Someone asked me recently what to do about a friend who continues to lie to them. Before I answer, let’s consider the damage that lies can do.
We all remember the story of the boy who cried, “Wolf!” The simple message in the story is that because he lied about it several times, when the wolf did indeed come, no one believed him. The result was a very natural consequence – the wolf had lunch!
The bigger background to that story is not often considered. My guess is that the boy was looking for attention. I remember as a youth, I had major insecurity issues mostly around feeling rejected. I was bullied and teased a lot and this had an effect on my confidence. It also created in me a need to be liked by others.

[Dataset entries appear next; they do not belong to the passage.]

Compound  Case  Method  Remark  E_bind (>0 if bound) with respect to 2 separate H_i at 5.5 Å inside a-InGa3Zn2O8, EF at the a-InGa3Zn2O8 valence-band maximum [eV]  Dissociation energy into 2 separate interstitial H atoms 5.5 Å into amorphous InGa3Zn2O8 (positive if bound), Fermi level at midgap in amorphous InGa3Zn2O8 [eV]
defect complex V_O + 2 H near the heterointerface of an amorphous Al2O3 film on amorphous InGa3Zn2O8  z = 4.9 Å into amorphous InGa3Zn2O8, with z = 0 at interface 1  HSE06  one site in one model; a lower structure may be missing; the passivant doesn't stay bonded at the defect; a nearby site is lower; a lower state of another sort isn't counted; includes a wider rearrangement of the stack; an unsure charge correction; not checked against measurements  -0.36  -0.36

Within PBEsol, the (110) surface of Heusler Ni2CuSb (d_slab = 4.2 Å) is found to have a calculated band gap of 0.00 eV.
Within HSE12, the (010) surface of Zn3Se2Te in No. 9 (d_slab = 12.3 Å) is found to have a calculated band gap of 2.88 eV.
Within HISS, the (100) surface of Ti2Te3 in C2/m (12.0 Å film) (remark: doubtful) is found to have a calculated band gap of 0.56 eV.
Within HISS, the (100) surface of Ag2SnS2Te in No. 36 (d_slab = 12.3 Å) is found to have a calculated band gap of 2.40 eV.
KCl2 in No. 2 was studied in GW (G0W0 from r2SCAN), where its calculated band gap equals 5.43 eV.
The (101) surface of Pd2Al in I4/mmm (14.1 Å film) was studied in LDA, where its calculated band gap equals 0.00 eV.
Within BEEF-vdW, a (11-20) film of SrCaRhGa (about 11 Å thick (on the ordered crystal's own axes)) is found to have a calculated band gap of 0.00 eV.
Experimentally, bulk Ti2Co (Fd-3m) has a band gap of 0 eV (a metal, no gap). The (100) surface of Ti2Co in No. 140 (d_slab = 5.8 Å) was studied in HSE06, where its calculated band gap equals 0.00 eV.
Hf2CrIn in P4/mmm was studied in PBEsol+SOC, where its calculated band gap equals 0.00 eV.
Al6Sb5As in No. 189 was studied in PBEsol, where its calculated band gap equals 0.00 eV.
Within SOGGA, the (100) surface of InSnBi in No. 107 (d_slab = 9.0 Å) is found to have a calculated band gap of 0.00 eV.
When bulk Bi2Se2Te (alloy, R-3m) is measured, the band gap is 0.25 eV (ARPES at 10-80 K). Within HISS, a 2D sheet of Bi2Se2Te in No. 160 (number of layers: 1) is found to have a calculated band gap of 1.58 eV.
Measurements on P (phosphorene) find a band gap of 2.0 eV (monolayer, direct, approximate). Within HSEsol, a 2D sheet of elemental phosphorus in No. 164 (number of layers: 1) is found to have a calculated band gap of 2.72 eV.
Within r²SCAN, the (11-20) surface of ordered PbSe0.4Te0.6 in No. 166 (d_slab = 8.9 Å) is found to have a calculated band gap of 1.26 eV.
Co2Ru4Ge2Si in No. 38 was studied in HSE06 (remark: doubtful: the cell isn't fully relaxed), where its calculated band gap equals 0.00 eV.
Li2IrBr6 in No. 162 was studied in SCAN+rVV10, where its calculated band gap equals 0.00 eV.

To gain that attention, I made up great stories of accomplishments that were just not true. Of course my friends didn’t believe anything I said. In fact, many would dump me and that just proved to me that I was a loser, and so the cycle continued.
People have many different excuses for lying. Sometimes the lies are big and ugly. But usually it is the little white lies that do the most damage. Why is that? I believe it’s because they remove the underpinnings of our character and credibility.
Many times as I coach people they will say, “Well it was just a little white lie. No harm, no foul.” WRONG! Lots of harm and very foul. It completely undermines our relationships and erodes trust, even when it’s a ‘small white lie’ to a store clerk or someone at work.
I have heard parents tell a little lie with a chuckle and a shrug of their shoulders. Did it hurt the clerk? Maybe not. But it did hurt the relationships with others around them, especially their kids who were listening, and nd it certainly hurts the person who does it. Because if you will lie TO someone or ABOUT someone else, how can I be sure you won’t lie to or about me?
It is the reason behind the lie that does the damage, as in my case and with the boy who cried, “Wolf!” It was for attention because we didn’t feel we measured up in some way. When we deal with our own heart and the value we place on ourselves, there is no reason to lie. If we are honest with ourselves, it is much easier to be honest with others.
So the answer to the question of what to do with a friend who continues to lie?
Model Honesty – Sit down and talk with them about how it makes you feel when they lie to you. Do this without accusing them but simply focusing on how it affects you. Be open about your own shortcomings, but let them know that dishonesty is a real deal-breaker for you.
Give Permission to be Honest – One reason they lie could be that you overreact when they do share the truth with you. You might say that you will not react or say anything at the time of them sharing, but will respond after 24 hours to give your feedback. I had to do this with my kids at one point after they told me they were not sharing because they didn’t want me to be mad. Often people will lie because they fear the consequences of telling the truth. So be a safe place for honesty.
Set Boundaries – After sharing the value of honesty, let your friend know that you care too much about him/her to allow lies to break down your relationship. Place boundaries in the relationship to allow truth to be shared. If certain topics are off limits because it is easy for them to lie about it, put a boundary in place to not discuss that topic.
Be Willing to Walk Away – At the end of the day if a friend continues to lie and you have done the steps above, you may have to allow the ‘wolf’ to have lunch. In other words, tell your friend you have to take a break. Let them feel the pain of losing a friend. That was what brought me to the self-discovery that it was my stories and lies that caused people to reject me. It took a friend challenging me and walking away to get my attention. That said, walk in forgiveness when you see true repentance. Make sure your heart is always open to reconciliation.
I encourage you to do a gut check on this. If it is easy for you to tell the ‘little white lies’, it will become increasingly easier to tell big ones. Dishonesty is one of the greatest killers of relationships. For you to have healthy relationships, you absolutely need honesty!